The commission’s enforcement division first contacted the wirehouse in April regarding “advisory cash balances swept to affiliate bank deposit programs.”

The SEC is looking into Morgan Stanley’s cash sweep programs, according to the regulatory report the wirehouse filed Monday with the regulator.

The firm’s quarterly filing states that it has been “engaged with and is responding to” information requests from the commission’s Enforcement Division since April regarding “advisory cash balances swept to affiliate bank deposit programs and compliance with the Investment Advisers Act of 1940.”

Morgan Stanley’s admission follows last November’s revelation from fellow wirehouse Wells Fargo that the SEC was investigating that company’s cash sweep programs. Sweep programs enable firms to put clients’ uninvested cash to work, generating yield for the firm and customers. 
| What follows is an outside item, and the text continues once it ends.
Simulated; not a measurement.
{"formula": "CdGe5Br12", "space_group": "C2/m", "property": "Bader charges", "method": {"name": "r²SCAN+rVV10, with Bader's analysis of the density", "program": "our DFT code", "known_error": "In our tests on over 100 crystals, our DFT code's and VASP's mean charges of an element differed by 0.01 e in the median, and by about 0.3 e at most, in perchlorates, where our DFT code's match a calculation with all the electrons."}, "notes": ["A Bader charge is not an oxidation state: in a salt it's usually smaller, and in an alloy it also counts how the atoms share the space.", "Our own script averages the atoms' charges, and gives any maximum of the density on a bond between two like atoms of a non-metal or metalloid to those atoms.", "The remaining notes are on the crystal's structure and ground state.", "The gap of a halide in r²SCAN+rVV10 is typically 25 to 35% too narrow, by our tests."], "structure": {"cell": {"a": 6.911, "b": 11.971, "c": 12.858, "beta": 100.33}, "sites": [["Cd", "2a", 0, 0, 0], ["Ge", "2d", 0, 0.5, 0.5], ["Ge", "4g", 0, 0.3333, 0], ["Ge", "4h", 0, 0.1667, 0.5], ["Br", "4i", 0.1241, 0, 0.3726], ["Br", "4i", 0.288, 0, 0.8737], ["Br", "8j", 0.2072, 0.165, 0.1263], ["Br", "8j", 0.1241, 0.3333, 0.3725]], "relaxed_in": "r²SCAN+rVV10", "starting_structure": "a calculated one from the Alexandria database"}, "values": {"mean_charges_e": {"Cd": 1.08, "Ge": 0.99, "Br": -0.5}, "mean_basin_volumes_Å3": {"Cd": 16.9, "Ge": 17.5, "Br": 34.8}}, "ground_state": {"method": "r²SCAN+rVV10", "program": "our DFT code", "energy_above_hull_meV_per_atom": 15, "magnetic_order": "none"}, "run_times": {"this_property": ["Our DFT code, r²SCAN+rVV10 single point with Bader charges (18 atoms, 105 k-points): 27 s on 16 vCPUs (Intel Xeon)."]}}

According to Reuters, Wells Fargo’s cash was placed in interest-bearing accounts and money market funds. In a regulatory filing last week, Wells Fargo noted it was in “resolution discussions with the SEC” on the cash sweep issue. However, it couldn’t offer “any assurance as to the outcome of those discussions.”

During its quarterly earnings call last month, Morgan Stanley Chief Financial Officer Sharon Yeshaya said the company intended to change its advisory sweep rates “against the backdrop of changing competitive dynamics.” 

Wells Fargo and Bank of America also announced projected changes in the pricing of their cash sweep programs, though LPL Financial demurred. LPL CEO Dan Arnold said the firm had “no plans” to change cash sweep pricing during the firm’s second-quarter earnings call.

“As for the firms that have made changes, they have different business models and monetization frameworks than ours, so we can only speculate as to the issues they may be addressing,” Arnold said.

LPL and Wells Fargo are defendants in lawsuits filed by clients in recent weeks over their cash sweep programs; in his lawsuit filed against Wells Fargo in California federal court, Keith Bujold argued the firm used its bank sweep programs “to generate enormous fees for itself at the expense of its customers who receive only a minimal return on their cash deposits.” 

According to the Morgan Stanley filing, the wirehouse has been named in two class actions regarding its cash sweep programs. 

In February, a client sued Morgan Stanley and E*Trade Securities, alleging the firms broke customer agreements by failing to pay reasonable interest rates to retirement account holders with cash balances swept to banks. The estate of a decreased client also filed a suit alleging the firm broke its fiduciary duty by paying low interest rates via their cash sweep programs to retirement, brokerage and advisory account holders.